US20160321499A1

US20160321499A1 - Learn-Sets from Document Images and Stored Values for Extraction Engine Training

Info

Publication number: US20160321499A1
Application number: US14/697,692
Authority: US
Inventors: Ralph MEIER; Johannes HAUSMANN; Harry Urbschat; Thorsten WANSCHURA
Original assignee: Lexmark International Technology SARL
Current assignee: Lexmark International Technology SARL
Priority date: 2015-04-28
Filing date: 2015-04-28
Publication date: 2016-11-03

Abstract

Storage volumes with historic values from document processing are used to create learn-sets for extraction engine training. Text and locations of the text in documents are obtained, such as with OCR routines or by retrieval from storage. The values of the storage volumes get matched to the text and the locations of the text are associated back to the values. Both the values and their locations are provided to extraction engine(s) for training. The form of the values and text may or may not match exactly. A degree of fuzziness matching occurs depending upon a type of value in storage. Types can be provided as user input, defined by entry in a database, or determined heuristically through characters found in the values and text. Merging of character fragments defines still other embodiments as does arranging executable code into modules for hardware, such as imaging devices.

§ **Activity**: According to the patent page on learn-sets for extraction engine training, on what date was the application published?

§ **Material supplied**:
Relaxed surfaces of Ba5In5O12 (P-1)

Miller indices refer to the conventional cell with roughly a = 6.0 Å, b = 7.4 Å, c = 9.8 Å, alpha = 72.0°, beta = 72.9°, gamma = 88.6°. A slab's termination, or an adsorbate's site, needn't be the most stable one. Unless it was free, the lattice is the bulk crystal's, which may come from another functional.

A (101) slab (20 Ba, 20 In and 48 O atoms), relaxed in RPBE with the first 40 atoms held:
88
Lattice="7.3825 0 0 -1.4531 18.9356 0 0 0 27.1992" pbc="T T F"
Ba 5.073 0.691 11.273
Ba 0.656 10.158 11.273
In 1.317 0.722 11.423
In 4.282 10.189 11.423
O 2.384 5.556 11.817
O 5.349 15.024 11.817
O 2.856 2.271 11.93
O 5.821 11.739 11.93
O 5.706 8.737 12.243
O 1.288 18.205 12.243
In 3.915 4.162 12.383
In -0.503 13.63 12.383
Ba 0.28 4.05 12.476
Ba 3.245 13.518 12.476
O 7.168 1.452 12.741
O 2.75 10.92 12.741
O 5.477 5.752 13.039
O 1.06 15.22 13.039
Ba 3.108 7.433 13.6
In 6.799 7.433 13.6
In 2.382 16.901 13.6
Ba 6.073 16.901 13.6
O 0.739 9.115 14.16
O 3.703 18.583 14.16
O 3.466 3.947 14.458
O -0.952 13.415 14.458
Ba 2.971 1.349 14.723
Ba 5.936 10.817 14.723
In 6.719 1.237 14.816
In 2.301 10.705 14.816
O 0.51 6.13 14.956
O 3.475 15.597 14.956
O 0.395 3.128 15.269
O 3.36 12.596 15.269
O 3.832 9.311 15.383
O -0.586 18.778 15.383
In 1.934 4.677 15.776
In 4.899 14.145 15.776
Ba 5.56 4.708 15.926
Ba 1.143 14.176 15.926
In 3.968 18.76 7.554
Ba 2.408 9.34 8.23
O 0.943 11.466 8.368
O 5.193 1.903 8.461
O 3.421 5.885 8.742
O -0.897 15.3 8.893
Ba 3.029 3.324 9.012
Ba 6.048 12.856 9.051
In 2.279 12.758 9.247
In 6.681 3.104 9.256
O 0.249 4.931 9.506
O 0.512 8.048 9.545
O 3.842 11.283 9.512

...

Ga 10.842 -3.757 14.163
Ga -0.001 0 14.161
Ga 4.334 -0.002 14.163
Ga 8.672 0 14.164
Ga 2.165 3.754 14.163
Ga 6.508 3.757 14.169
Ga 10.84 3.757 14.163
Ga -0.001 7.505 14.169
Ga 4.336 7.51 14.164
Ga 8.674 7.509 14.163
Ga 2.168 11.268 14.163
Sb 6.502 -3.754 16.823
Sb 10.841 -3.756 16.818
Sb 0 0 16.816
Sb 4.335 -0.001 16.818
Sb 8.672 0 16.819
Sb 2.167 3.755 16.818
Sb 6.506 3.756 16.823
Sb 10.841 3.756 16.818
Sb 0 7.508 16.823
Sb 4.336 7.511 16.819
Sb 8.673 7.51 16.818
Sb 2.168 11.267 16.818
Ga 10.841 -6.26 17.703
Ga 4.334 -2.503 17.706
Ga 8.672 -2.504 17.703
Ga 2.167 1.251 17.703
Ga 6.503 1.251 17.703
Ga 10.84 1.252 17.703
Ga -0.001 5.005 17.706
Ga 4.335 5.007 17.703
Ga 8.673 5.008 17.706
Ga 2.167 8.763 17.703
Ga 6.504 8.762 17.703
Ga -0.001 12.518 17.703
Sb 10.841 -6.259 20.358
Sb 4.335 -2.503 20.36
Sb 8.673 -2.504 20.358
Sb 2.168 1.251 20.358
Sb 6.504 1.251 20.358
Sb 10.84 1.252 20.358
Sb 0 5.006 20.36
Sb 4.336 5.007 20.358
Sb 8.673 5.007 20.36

§ **Output for this task**: 2016-11-03